(PROVIDED TEXT begins)

Throughput - A Corda story

I recently rolled off a project focusing on the performance of Corda for a particular use-case. The result of this project lead to us processing 115 million requests within a single day over a network of over 170 nodes. Furthermore, Corda was able to handle 6300 requests per second confirming that the highest requirement of the network was met. This is by far the largest Corda network that has been deployed and the highest throughput achieved to date. Proving that Corda can deliver in a very demanding environment.

The study was conducted by Accenture for DTCC, which also looked into another DLT platform, Digital Asset. Further information can be found in the press release.

DTCC Announces Study Results Demonstrating that DLT Can Support Trading Volumes in the US Equity… Groundbreaking study proves DLT can process more than 100 million trades per day New York/London/Hong…www.dtcc.com

In this post, I will use the experience I gained on this project to describe how you can also get the best out of Corda. I expect that there will be similar projects to what we did for DTCC coming up in the near future and I hope that the information here will help point other developers in the right direction.

(PROVIDED TEXT ends)

_TASK INSTRUCTIONS_
[1] Using the Corda throughput post, explain in one or two sentences why the author shares the information in it.
[2] List the three figures that the first paragraph of the Corda throughput post gives for requests processed within a single day, nodes in the network, and requests handled per second.
[3] According to the Corda throughput post, which other DLT platform did the study look into?

(THE DATA begins)

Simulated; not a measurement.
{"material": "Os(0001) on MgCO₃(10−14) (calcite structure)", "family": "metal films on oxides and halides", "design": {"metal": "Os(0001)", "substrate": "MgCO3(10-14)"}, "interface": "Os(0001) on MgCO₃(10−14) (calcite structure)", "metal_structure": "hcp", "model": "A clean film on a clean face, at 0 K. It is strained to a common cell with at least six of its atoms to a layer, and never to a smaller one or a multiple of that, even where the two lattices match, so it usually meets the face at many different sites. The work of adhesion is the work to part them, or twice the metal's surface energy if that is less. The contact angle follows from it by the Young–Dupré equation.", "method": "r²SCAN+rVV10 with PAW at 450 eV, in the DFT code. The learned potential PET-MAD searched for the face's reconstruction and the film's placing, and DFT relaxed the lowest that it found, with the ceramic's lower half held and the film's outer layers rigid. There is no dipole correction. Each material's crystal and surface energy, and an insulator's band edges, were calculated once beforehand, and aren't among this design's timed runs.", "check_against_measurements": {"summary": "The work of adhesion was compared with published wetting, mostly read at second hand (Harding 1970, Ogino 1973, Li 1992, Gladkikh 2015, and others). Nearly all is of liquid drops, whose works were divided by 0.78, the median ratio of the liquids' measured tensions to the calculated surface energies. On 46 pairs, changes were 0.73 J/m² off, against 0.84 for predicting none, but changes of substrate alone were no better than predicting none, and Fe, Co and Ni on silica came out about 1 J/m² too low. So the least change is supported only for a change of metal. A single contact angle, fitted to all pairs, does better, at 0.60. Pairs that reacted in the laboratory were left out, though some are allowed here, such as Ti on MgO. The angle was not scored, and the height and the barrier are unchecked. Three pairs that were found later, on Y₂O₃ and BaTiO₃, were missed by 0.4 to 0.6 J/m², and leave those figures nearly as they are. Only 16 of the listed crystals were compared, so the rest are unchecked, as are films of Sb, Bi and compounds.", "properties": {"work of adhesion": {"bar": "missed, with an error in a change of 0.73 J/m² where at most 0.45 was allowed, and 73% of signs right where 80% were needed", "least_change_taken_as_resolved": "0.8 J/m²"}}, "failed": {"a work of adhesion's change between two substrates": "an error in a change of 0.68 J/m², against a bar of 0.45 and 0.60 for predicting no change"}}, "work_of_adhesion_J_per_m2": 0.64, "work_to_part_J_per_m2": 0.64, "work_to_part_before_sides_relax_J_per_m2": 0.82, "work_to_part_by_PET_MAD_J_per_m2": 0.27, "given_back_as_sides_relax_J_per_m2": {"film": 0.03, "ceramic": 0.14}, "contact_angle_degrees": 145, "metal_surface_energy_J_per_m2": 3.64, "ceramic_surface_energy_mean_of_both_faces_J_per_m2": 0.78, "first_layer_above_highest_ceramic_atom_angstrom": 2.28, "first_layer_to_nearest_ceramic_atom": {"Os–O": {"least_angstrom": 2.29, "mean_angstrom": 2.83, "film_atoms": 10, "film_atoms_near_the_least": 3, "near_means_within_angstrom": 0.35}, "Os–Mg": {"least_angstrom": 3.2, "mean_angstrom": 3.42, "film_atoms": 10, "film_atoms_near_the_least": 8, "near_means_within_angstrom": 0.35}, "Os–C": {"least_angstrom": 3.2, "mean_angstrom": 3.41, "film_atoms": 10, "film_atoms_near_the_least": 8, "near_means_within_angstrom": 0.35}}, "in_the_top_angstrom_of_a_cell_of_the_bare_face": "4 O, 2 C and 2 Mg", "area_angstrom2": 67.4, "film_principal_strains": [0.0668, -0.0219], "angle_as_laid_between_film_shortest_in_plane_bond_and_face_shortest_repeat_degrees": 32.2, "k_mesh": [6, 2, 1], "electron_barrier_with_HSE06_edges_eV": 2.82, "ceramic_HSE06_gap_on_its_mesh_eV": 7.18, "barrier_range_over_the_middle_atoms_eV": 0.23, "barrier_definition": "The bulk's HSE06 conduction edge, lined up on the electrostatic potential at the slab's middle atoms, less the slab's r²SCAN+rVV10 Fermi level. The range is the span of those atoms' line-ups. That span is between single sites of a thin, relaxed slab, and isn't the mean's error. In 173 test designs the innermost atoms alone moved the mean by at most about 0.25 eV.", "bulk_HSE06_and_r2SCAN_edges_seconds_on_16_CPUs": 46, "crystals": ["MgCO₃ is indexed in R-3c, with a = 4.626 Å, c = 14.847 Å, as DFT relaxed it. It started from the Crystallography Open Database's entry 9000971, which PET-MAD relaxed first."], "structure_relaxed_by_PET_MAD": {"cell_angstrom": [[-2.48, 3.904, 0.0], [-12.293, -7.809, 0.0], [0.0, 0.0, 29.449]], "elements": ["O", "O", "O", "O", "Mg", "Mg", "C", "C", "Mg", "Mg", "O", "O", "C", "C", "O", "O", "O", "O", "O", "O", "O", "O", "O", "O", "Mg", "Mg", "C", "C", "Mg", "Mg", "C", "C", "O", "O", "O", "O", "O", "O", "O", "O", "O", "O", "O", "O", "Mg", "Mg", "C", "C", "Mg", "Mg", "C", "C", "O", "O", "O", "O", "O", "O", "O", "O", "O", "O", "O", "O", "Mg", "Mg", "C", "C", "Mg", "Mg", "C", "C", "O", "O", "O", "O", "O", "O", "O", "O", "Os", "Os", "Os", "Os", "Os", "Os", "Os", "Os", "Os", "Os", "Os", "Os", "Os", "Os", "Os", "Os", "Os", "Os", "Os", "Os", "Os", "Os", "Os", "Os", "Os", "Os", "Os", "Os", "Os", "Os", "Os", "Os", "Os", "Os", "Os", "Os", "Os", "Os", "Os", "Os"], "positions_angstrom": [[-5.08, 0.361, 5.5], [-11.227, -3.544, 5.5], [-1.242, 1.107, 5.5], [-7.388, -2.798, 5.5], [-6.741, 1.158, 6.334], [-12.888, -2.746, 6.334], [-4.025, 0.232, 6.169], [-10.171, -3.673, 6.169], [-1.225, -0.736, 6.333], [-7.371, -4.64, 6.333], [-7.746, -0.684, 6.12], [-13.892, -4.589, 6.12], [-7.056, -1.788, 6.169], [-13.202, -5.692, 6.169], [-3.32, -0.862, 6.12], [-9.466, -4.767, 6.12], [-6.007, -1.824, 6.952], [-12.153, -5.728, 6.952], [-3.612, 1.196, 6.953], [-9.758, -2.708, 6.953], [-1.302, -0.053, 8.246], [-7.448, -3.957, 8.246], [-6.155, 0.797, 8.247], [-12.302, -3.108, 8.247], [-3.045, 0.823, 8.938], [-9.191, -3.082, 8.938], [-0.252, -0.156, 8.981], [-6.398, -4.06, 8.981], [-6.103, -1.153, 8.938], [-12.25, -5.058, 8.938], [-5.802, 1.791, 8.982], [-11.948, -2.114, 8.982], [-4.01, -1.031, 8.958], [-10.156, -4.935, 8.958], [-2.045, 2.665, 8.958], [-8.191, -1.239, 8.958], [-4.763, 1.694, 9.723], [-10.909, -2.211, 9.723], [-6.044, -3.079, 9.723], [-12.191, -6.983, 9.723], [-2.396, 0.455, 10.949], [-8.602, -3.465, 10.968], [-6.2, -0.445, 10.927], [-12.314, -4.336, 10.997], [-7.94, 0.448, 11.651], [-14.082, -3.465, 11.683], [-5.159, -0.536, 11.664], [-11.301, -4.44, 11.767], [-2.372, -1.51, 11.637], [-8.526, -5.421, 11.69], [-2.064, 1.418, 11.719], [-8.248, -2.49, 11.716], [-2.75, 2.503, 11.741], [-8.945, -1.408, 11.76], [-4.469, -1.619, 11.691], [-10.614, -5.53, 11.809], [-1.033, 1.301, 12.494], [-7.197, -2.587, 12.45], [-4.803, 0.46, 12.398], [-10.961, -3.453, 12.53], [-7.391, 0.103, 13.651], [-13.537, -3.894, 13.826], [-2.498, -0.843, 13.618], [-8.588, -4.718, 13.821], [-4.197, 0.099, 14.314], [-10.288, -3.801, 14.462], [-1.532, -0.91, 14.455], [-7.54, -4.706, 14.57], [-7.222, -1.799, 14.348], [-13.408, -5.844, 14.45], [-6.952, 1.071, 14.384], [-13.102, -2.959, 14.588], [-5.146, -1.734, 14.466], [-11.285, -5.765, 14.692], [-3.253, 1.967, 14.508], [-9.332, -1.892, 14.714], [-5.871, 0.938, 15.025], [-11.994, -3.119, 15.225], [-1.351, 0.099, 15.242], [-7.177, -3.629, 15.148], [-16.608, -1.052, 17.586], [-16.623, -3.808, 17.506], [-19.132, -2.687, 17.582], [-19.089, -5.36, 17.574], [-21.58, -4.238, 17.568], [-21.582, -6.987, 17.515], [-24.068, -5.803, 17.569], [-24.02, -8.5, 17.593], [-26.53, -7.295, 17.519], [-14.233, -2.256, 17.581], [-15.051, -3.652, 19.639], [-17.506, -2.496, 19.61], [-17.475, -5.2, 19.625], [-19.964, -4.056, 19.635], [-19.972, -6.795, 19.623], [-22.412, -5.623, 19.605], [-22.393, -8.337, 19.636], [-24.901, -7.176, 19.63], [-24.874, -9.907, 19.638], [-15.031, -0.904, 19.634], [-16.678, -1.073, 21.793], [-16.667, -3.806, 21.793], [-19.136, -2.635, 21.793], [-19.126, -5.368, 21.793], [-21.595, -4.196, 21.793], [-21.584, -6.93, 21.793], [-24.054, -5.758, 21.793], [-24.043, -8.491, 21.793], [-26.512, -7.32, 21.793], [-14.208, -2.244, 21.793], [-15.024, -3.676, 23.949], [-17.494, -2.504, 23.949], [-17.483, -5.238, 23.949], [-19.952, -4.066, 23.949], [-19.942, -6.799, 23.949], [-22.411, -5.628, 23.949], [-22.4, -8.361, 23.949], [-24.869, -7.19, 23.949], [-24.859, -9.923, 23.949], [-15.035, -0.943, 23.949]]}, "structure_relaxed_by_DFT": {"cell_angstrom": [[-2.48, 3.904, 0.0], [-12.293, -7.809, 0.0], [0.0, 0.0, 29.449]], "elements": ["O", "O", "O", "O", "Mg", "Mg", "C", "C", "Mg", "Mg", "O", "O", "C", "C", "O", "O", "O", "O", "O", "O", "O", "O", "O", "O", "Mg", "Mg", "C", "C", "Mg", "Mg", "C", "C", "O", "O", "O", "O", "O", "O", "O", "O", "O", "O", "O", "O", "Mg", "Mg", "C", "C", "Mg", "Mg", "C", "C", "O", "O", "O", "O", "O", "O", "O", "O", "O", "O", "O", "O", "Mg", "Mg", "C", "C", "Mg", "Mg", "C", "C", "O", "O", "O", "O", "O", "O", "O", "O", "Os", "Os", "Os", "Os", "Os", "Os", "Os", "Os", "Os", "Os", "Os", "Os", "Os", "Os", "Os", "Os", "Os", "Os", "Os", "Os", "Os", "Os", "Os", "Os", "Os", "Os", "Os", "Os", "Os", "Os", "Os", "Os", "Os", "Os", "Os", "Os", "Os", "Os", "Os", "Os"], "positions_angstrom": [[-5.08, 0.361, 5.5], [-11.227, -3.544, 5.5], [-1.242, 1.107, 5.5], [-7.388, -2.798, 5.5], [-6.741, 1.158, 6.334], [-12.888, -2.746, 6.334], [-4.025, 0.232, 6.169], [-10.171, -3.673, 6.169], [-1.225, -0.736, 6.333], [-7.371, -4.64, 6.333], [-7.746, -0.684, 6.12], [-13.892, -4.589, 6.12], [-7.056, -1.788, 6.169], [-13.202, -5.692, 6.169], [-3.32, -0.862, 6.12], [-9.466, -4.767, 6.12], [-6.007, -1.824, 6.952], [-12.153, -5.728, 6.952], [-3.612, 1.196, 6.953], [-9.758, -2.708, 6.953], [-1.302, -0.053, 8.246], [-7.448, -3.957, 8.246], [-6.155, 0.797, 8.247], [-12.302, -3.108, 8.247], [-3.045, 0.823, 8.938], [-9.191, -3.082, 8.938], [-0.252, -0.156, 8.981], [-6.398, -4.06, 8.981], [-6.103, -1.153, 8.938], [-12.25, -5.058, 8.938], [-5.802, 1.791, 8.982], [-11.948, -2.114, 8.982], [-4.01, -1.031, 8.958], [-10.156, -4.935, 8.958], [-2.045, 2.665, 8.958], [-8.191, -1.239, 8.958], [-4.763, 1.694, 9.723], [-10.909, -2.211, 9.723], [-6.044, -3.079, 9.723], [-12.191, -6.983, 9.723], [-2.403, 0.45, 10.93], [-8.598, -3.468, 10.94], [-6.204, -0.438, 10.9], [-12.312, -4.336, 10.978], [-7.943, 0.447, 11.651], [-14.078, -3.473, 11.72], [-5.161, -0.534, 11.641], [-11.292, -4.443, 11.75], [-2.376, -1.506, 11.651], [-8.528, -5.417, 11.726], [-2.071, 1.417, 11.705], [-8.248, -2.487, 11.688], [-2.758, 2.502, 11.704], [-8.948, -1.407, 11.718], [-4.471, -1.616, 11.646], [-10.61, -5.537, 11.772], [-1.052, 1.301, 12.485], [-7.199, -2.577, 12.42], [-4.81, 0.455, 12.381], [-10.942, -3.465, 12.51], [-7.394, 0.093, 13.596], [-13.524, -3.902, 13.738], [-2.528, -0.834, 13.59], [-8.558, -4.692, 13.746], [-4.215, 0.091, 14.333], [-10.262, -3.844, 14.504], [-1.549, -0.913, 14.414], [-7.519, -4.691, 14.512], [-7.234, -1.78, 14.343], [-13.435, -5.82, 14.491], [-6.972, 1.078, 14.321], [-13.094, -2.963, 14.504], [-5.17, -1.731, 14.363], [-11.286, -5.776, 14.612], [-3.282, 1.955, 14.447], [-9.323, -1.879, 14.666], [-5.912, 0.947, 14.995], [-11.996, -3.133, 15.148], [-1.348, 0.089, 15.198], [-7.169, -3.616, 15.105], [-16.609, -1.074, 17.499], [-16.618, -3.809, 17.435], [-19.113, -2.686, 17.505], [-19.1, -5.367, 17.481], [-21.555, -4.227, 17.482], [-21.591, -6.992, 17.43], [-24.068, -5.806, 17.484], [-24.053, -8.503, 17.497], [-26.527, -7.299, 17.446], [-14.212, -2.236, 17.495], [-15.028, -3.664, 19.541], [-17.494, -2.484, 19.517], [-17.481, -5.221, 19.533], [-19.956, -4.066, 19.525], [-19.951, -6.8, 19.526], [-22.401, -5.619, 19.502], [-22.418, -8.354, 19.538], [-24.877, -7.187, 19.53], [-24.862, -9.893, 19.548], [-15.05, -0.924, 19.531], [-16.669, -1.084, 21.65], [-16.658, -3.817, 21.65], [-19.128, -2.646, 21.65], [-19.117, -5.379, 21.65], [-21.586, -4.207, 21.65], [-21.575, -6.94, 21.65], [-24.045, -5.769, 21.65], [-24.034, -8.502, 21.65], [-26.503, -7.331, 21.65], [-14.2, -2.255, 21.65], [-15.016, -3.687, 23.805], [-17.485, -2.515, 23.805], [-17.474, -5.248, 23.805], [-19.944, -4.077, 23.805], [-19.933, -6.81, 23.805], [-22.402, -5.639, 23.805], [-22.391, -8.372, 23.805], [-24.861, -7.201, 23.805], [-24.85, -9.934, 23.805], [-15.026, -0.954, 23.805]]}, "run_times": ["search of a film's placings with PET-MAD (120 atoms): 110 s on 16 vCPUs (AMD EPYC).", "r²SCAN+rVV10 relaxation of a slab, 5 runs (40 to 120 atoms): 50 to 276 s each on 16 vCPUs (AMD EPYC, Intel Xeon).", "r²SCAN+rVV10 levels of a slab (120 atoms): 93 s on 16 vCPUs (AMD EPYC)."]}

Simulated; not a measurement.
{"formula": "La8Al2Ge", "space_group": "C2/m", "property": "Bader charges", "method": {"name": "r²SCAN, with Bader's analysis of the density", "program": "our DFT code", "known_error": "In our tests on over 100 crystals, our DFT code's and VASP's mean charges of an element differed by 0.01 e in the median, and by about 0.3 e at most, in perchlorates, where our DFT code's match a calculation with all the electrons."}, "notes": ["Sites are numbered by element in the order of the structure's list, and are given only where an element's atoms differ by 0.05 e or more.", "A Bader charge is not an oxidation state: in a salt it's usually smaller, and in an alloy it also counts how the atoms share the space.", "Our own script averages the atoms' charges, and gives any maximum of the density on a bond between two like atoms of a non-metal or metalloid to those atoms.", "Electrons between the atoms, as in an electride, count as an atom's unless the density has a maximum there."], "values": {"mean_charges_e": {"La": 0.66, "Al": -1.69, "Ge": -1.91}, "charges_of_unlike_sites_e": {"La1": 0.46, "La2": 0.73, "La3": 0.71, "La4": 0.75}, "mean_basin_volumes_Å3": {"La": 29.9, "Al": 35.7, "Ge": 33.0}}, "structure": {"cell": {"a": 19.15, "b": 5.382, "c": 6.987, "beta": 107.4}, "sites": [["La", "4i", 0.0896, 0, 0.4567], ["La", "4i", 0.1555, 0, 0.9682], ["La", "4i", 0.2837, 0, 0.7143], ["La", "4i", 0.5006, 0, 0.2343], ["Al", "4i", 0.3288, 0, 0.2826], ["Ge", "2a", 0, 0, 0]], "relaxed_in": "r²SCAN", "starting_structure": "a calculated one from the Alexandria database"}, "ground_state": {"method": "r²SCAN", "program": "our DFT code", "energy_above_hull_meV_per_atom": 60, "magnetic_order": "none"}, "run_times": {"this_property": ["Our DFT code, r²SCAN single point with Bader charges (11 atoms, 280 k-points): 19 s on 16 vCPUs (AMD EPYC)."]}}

(THE DATA ends)

_TASK RESPONSES_
[1] The author expects similar projects to the one done for DTCC to come up in the near future and hopes that the information will help point other developers in the right direction.

[2]
- Requests processed within a single day: 115 million
- Nodes in the network: over 170
- Requests handled per second: 6300

[3] Digital Asset.